On Tue, 10 Sep 2002 14:09:33 -0700
Ray Saintonge <saintonge(a)telus.net> wrote:
<information suggesting a non-linear growth curve for Wikipedia>
I have seen messages talking about changing the database engine from MySql
to postgreSQL to fix table locking problems on a busy system.
I am concerned that this _type_ of engineering work may not be what is
really needed.
My contention is that Wikipedia load can grow at an exponential rate but
may be constrained by resource availablility. There are many factors which
cause self-multiplication.
Decisions which need to be made:
1) Do we want Wikipedia to be _able_ to grow at an exponential rate?
If yes:
a) We need to consider a technical system which can be put in place to
distribute load such that no one system needs to handle all the load
b) Consider whether the current social system of regulation can scale to
meet demand and monitor this
c) Keep a conscious review open to ensure the quality of Wikipedia
with such an exponential growth and consider adding constraints
to growth if such a growth rate starts causing undesirable effects.
If no:
a) Consider how availability of the system will be limited in order to
prevent exponential growth, and at what rate, if any, availability is
extended.
b) What parts of the system are best rationed to limit growth rate. ie
should searches, page views or edits be limited?
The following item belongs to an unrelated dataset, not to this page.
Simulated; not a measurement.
{"formula": "TlBiP2S6", "space_group": "P2_1", "property": "refractive index and optical absorption", "method": {"name": "r²SCAN with spin–orbit coupling, by independent particles, with the shift that would give HSE06's gap without the coupling, and without excitons, local fields or phonons", "program": "dft", "known_error": "In our tests it missed 15 measured gaps of compounds of Tl, Pb or Bi by 0.4 eV on average, mostly too low, and eight refractive indices were 4% too high."}, "notes": ["Each transition is smeared by 0.1 eV, which limits how well an onset is placed.", "Local fields, which are strong in a molecule or a molecular ion, would lower the index most along its bonds, and can halve the birefringence.", "The remaining notes are on the crystal's structure and ground state.", "Without spin–orbit coupling, the gap in r²SCAN of a compound of Pb, Bi or Po can be far wider than the real one, as it is in PbTe and Bi₂Te₃.", "With spin–orbit coupling a gap in r²SCAN is usually too narrow, so it needn't be nearer the real one than the gap without."], "caution": "Some of these results are doubtful; see the notes after them.", "values": {"refractive_index_at_long_wavelengths": 2.72, "electronic_permittivity": 7.4, "refractive_index_at_589_nm": 3.19, "refractive_index_at_589_nm_by_polarisation": {"along b": 3.08, "at 14° from a": 3.12, "at 15° from c": 3.36}, "birefringence_at_long_wavelengths": 0.153, "birefringence_at_589_nm": 0.279, "abbe_number": null, "onset_of_direct_absorption_at_1_per_μm_eV": 2.13, "onset_above_band_gap_eV": 0.22, "onset_of_direct_absorption_at_10_per_μm_eV": 2.42, "direct_absorption_at_589_nm_per_μm": 0.67, "efficiency_of_an_ideal_solar_cell_0.5_μm_thick_by_direct_absorption_percent": 17.9}, "structure": {"cell": {"a": 6.684, "b": 7.519, "c": 9.936, "beta": 91.58}, "sites": [["Tl", "2a", 0.1944, 0, 0.0021], ["Bi", "2a", 0.2924, 0.2601, 0.4838], ["P", "2a", 0.1895, 0.7151, 0.3272], ["P", "2a", 0.3004, 0.4904, 0.2006], ["S", "2a", 0.071, 0.3017, 0.7521], ["S", "2a", 0.0903, 0.3001, 0.2304], ["S", "2a", 0.1546, 0.601, 0.5143], ["S", "2a", 0.3309, 0.5732, 0.0143], ["S", "2a", 0.411, 0.9034, 0.328], ["S", "2a", 0.4473, 0.9111, 0.692]], "relaxed_in": "r²SCAN", "starting_structure": "a measured one from the Crystallography Open Database"}, "measured": ["The measured optical gap is 1.81 eV, at 298 K, by diffuse reflectance, taken here to be of the form with space group P2_1 (Gave et al.).", "A measured optical gap includes the effect of vibrations, which usually narrow it, by as much as 1 eV in the widest gaps. The exciton's binding lowers it too, and only some calculations include that. It can lie above a calculated one where the gap is indirect or forbidden, or where it is read from a Tauc plot, which depends on the kind of transition that is assumed."], "ground_state": {"method": "r²SCAN", "program": "dft", "energy_above_hull_meV_per_atom": 0, "magnetic_order": "none"}, "notes_on_the_results": {"notes": ["Every transition is moved up by 0.42 eV, which without the coupling would make the least direct gap 2.71 eV, as in HSE06. The coupling narrows r²SCAN's least direct gap by 0.64 eV, to 1.65 eV, which the shift makes 2.07 eV. It narrows r²SCAN's band gap by 0.73 eV, and the same change turns the 2.65 eV in HSE06 into 1.92 eV.", "The absorption at 589 nm is rough: near that height above the edge, a sum on this k-mesh without the coupling is up to 100% off the converged absorption. The absorption that is given below without the coupling is the converged one.", "Some polarisation reaches 1 per μm at 2.09 eV, and at 2.21 eV all of them do, a spread of 0.12 eV. The first polarisation lies at 34° from c and the last along b, 90° apart.", "Up to 9 eV, the mean ε₂, smoothed, has a peak of 9.5 at 5.3 eV.", "Light of 589 nm lies above the direct gap, so the index there is the real part of a complex one, which we haven't tested and which can change fast with the wavelength. The mean index rises by 0.2808 from 656 to 486 nm, for an Abbe number of 7.8, which doesn't count, since the crystal absorbs at or near those wavelengths.", "Sunlight (AM1.5G) offers 16.6 mA/cm² above the band gap of 1.92 eV, of which a film 500 nm thick on a mirror, with no reflection at its front, absorbs 12.1 by direct transitions. With only the radiative loss of a perfect absorber with that gap, a film's efficiency would be 17.9%.", "Without the coupling, by the same functional and shift, absorption would reach 1 per μm at 2.81 eV, which is 0.16 eV above its band gap of 2.65 eV; the index at 589 nm would be 2.89; a film's efficiency would be 7.0%."]}, "run_times": {"this_property": ["r²SCAN single point (20 atoms, 24 k-points): 24 s on 4 vCPUs (AMD EPYC).", "r²SCAN single point (20 atoms, 80 k-points): 22 s on 16 vCPUs (Intel Xeon).", "HSE06 single point with band energies (20 atoms, 24 k-points, bands at 6 k-points): 42 s on 32 vCPUs (AMD EPYC).", "r²SCAN+SOC single point with band energies (20 atoms, 24 k-points, with a search for the band edges over many further k-points): 37 s on 16 vCPUs (AMD EPYC).", "r²SCAN+SOC single point with independent-particle optics (20 atoms, 60 k-points, 480-point k-mesh for the optics, 182 empty bands): 31 min on 32 vCPUs (AMD EPYC).", "r²SCAN single point with independent-particle optics (20 atoms, 60 k-points, 480-point k-mesh for the optics, 91 empty bands): 4.5 min on 16 vCPUs (AMD EPYC).", "r²SCAN single point with independent-particle optics (20 atoms, 36 k-points, 91 empty bands): 15 min on 4 vCPUs (AMD EPYC).", "Together these used 19 vCPU-hours."]}}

From my experience at using the system the last few
days, I percieve there
is currently a technical constraint limiting the rate of
growth. This may
be desirable, this may be undesirable. Do we know which it is? Has an
explicit decision been made?
A scalable solution is to give nearly all responsibility for all wiki
functionality to mirror servers. Updates are posted directly to the main
Wiki server which in turn posts the database updates to registered first
tier mirrors which, in turn, can post database updates to second tier
mirrors registered with them and so on. This way, all mirrors can be kept
in sync in near real time with a minimum of CPU, memory and network load.
The main server then need do nothing other than maintain database
consistency, accept and post updates.